It was H.L. Mencken who famously quipped: “For every complex problem there is a solution which is clear, simple and wrong.”
Perhaps Bill Hillman’s recent trip down memory lane surrounding the “lost opportunity” of a Sunrise Highway extension as our “simple solution” of today’s traffic nightmare [“Traffic Solutions Face a Daunting Opponent on South Fork: Residents,” 27east.com, August 14] would prompt your editors to release a 50-year anniversary recap of this grandiose plan? After all, the clear evidence of mitigating congestion through highway construction is readily on display in the traffic-free nirvanas of Los Angeles, Houston, Atlanta, and even our neighboring Nassau County.
Today, most policy experts identify the cause of our current traffic debacle as lack of affordable housing east of the canal, coupled with poor viable transportation alternatives, and sprinkled with a healthy dose of bad zoning and over-development.
I was a proud participant in the “Halt the Highway” movement of the 1970s, attending rallies, signing petitions and making preparations to lay down in front of the bulldozers, if need be. Traveling the fields and forests of northern Water Mill and Bridgehampton, I couldn’t imagine the devastation a four-lane highway and cloverleaf interchanges would bring to what The Nature Conservancy identified as one of the “great places” in our nation. Perhaps county policy of traffic alleviation was to destroy the area so no one would want to travel there. I certainly wouldn’t put it past them.

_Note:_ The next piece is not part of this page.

Simulation summary

We ran PBEsol on r²SCAN+rVV10 geometries on a freestanding ZrO2 membrane with (010) faces and 6 cation layers, derived from the polar oIII polymorph (Pca2_1) (P ∥ c, 1 × (O → NH) per face, 27 Å² cell) (remark: not checked against measurements; sensitive to the arrangement of H) and found that its magnitude of the difference between its faces' vacuum levels is 0.00 eV.
When a free-standing (112) film of 8 cation layers cut from tetragonal (P42/nmc) Hf0.5Zr0.5O2 (indexed on a 3.6 × 3.6 × 5.2 Å cell, Hf and Zr in alternate planes, with 3 HF taken up on each face per 37 Å² cell) is calculated with PBEsol on r²SCAN+rVV10 geometries (remark: not checked against measurements; it may have no barrier to the lower form; sensitive to the arrangement of H; only metastable), the magnitude of the difference between its faces' vacuum levels is 0.00 eV.
When a free-standing HfO2 slab (parent phase: tetragonal P42/nmc, orientation: (112), cation layers: 8) (reference cell for hkl: 3.6 × 3.6 × 5.2 Å, O → NH substitutions per face: 3 per 36 Å²) is calculated with LDA on r²SCAN+rVV10 geometries (remark: not checked against measurements; sensitive to the arrangement of H), the magnitude of the difference between its faces' vacuum levels is 0.00 eV.
We ran PBEsol on r²SCAN+rVV10 geometries on a free-standing (001) film of 6 cation layers cut from anatase (I41/amd) TiO2 (2×2 cell, with 3 HF taken up on each face per 57 Å² cell) (remark: not checked against measurements; sensitive to the arrangement of H) and found that its magnitude of the difference between its faces' vacuum levels is 0.00 eV.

Fortunately, the diligent efforts of the local citizenry prevailed, and the Sunrise Highway extension — along with the Jamesport Nuclear Power Plant — were relegated to the garbage heap of bad ideas brought forth under the guise of “simple solutions.”
Dennis Finnerty
Hampton Bays
Finnerty has been a member of the Southampton Town Planning Board since 1992, serving as its chairman from 2000 to 2021, and is currently its vice chairman — Ed.